DEVELOPING A SMARTER AND GREENER PRODUCT
Even though the factory was impressive, what was even more impressive was how well production and product development cooperated. R&D engineers would spend quite a bit of time discussing with operators during new product development, a very different situation from the normal “tossing it over the wall” type of cooperation. When both production and R&D is under the same roof, it is easier to include all stages in a product development project. To emphasize and encourage collaboration, Coromant Trondheim placed the designer’s PC close to the machines that will produce what is being developed (often only a few meters away), which makes it completely natural for people to meet with operators and discuss. Both the developer and the operator share a common interest in making sure the new products being developed can be produced in a rational way.

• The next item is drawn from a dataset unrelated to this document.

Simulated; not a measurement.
{"formula": "PtAuF6", "space_group": "C2/c", "property": "magnetic ground state among collinear orders", "method": {"name": "r²SCAN", "program": "dft", "known_error": "On insulators without a U in our tests, it told rightly whether a magnet has a net moment or is an antiferromagnet in 124 of 135, missed measured ordered moments by 0.4 μB on average, and gave an order to 9 of 22 that really have none. Its competing phases and elements may have used any of our builds. Put on one zero, their energies agreed within 0.13 meV per atom in nine of ten, but about one magnetic run in fifty ended in another state."}, "notes": ["The moments are spins alone, and a site's is that within a sphere whose radius is about 0.4 of its atom's shortest bond.", "A label such as F1 counts that element's sites, in the structure's order.", "The values with spin–orbit coupling rest on a further run, with no atom moved and the spins started along c. All the others leave it out."], "caution": "Some of these results are doubtful; see the notes after them.", "values": {"magnetic_order": "ferromagnetic", "kind_of_order_is_decided_in_this_method": false, "net_moment_μB_per_formula_unit": 1.0, "magnetisation_T": 0.097, "site_moments_μB": {"Pt": 0.03, "Au": 0.56, "F1": 0.05, "F3": 0.09}, "with_spin_orbit": {"sizes_of_spin_moments_μB": {"Au": 0.52}, "net_spin_moment_μB_per_formula_unit": 0.93}, "without_it_on_the_same_k_points": {"sizes_of_spin_moments_μB": {"Au": 0.56}, "net_spin_moment_μB_per_formula_unit": 1.0}, "list_of_orders": [{"order": "parallel spins", "energy_meV_per_magnetic_atom": 0}, {"order": "spins opposed in none of the Au–Au pairs at 4.13 Å and half at 5.62 Å", "energy_meV_per_magnetic_atom": 1.0}, {"order": "spins opposed in half of the Au–Au pairs at 4.13 Å and half at 5.62 Å", "energy_meV_per_magnetic_atom": 1.1}, {"order": "spins opposed in half of the Au–Au pairs at 4.13 Å and none at 5.62 Å", "energy_meV_per_magnetic_atom": 1.8}, {"order": "spins opposed in all of the Au–Au pairs at 4.13 Å and all at 5.62 Å", "energy_meV_per_magnetic_atom": 2.4}]}, "structure": {"cell": {"a": 9.274, "b": 6.351, "c": 8.252, "beta": 96.72}, "sites": [["Pt", "4c", 0.25, 0.25, 0], ["Au", "4e", 0, 0.0134, 0.25], ["F", "8f", 0.0794, 0.305, 0.1082], ["F", "8f", 0.1473, 0.3067, 0.7867], ["F", "8f", 0.1635, 0.0279, 0.4555]], "relaxed_in": "r²SCAN", "starting_structure": "a calculated one from the Alexandria database"}, "ground_state": {"method": "r²SCAN", "program": "dft", "energy_above_hull_meV_per_atom": 75}, "notes_on_the_results": {"notes": ["A second start reached a lower form with another magnetic state, so the kind of order isn't decided.", "By their coarse meshes of k-points, the list's energies can be several meV off.", "Started from a learned potential's guess instead, DFT relaxes the crystal into another form, with space group Cccm and 14.77 Å³ per atom, which is 25 meV per atom lower. That form is antiferromagnetic, with moments of up to 0.54 μB within atomic spheres.", "The crystal lies 75 meV per atom above another structure of this formula, one built by analogy with a form of CuPtF₆, in space group P-1.", "The magnetic order is undecided, since the lowest states are too close to rank with confidence. One of them has opposed spins and no net moment, and the values are for another.", "This is the lowest state found from 11 collinear starts. The list's distances and energies, per Au, are from rougher runs with fewer k-points, on the structure relaxed from parallel spins. With the full k-points, and relaxed only where that promised a gain, the best other state lies 1.0 meV per Au higher. The gap depends on the order: in r²SCAN and on the same k-points, another state, with opposed spins and no net moment, has a gap that is 0.08 eV wider. In the rougher runs, an opposed order at +1.9 meV per Au has a gap in r²SCAN that is 0.13 eV wider than parallel spins'. The list leaves out further states, from +1.9 up.", "Without a U, the gap in r²SCAN of a compound with moments on an open d shell can be several times too narrow."]}}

Therefore, the company removed all the barriers that can be removed, or at least minimized their impact as much as possible. If physical separation is needed, it is not a solid wall, but a glass one. A good example of this thinking is that the coffee/tea station is located on the production floor – a small, but significant contribution to creating a gravity center right in Operations. The short distance between engineers and operators makes it easy to discuss technical solutions that affect production processes or a prototype to be produced… all while enjoying a good cup of coffee.
THE ROAD TOWARDS GREENER PRODUCTION
So, what is the next step for Coromant Trondheim? In addition to a name change (did you notice?), they are now taking on the sustainability challenge of creating meaningful jobs in a green factory. For the next five years, they have set out on a path towards the ambitious goal of eliminating or substituting all hazardous materials, using 60% solar energy, reusing their damping mass and carbide reinforcement parts, and collecting and using rainwater and melted snow. They want to become a certified Green Factory. Whatever challenges Coromant Trondheim might face in the future, one thing is for certain: it will be all hands-on deck to find ways to overcome them. The kaizen spirit and respect for people is well and truly alive at the company, as it moves from challenge to challenge leveraging the power of its people.
Eivind Reke is a lean author and Chairman of Los Norge.
Håvard Buhaug is Managing Director of Sandvik Coromant Trondheim.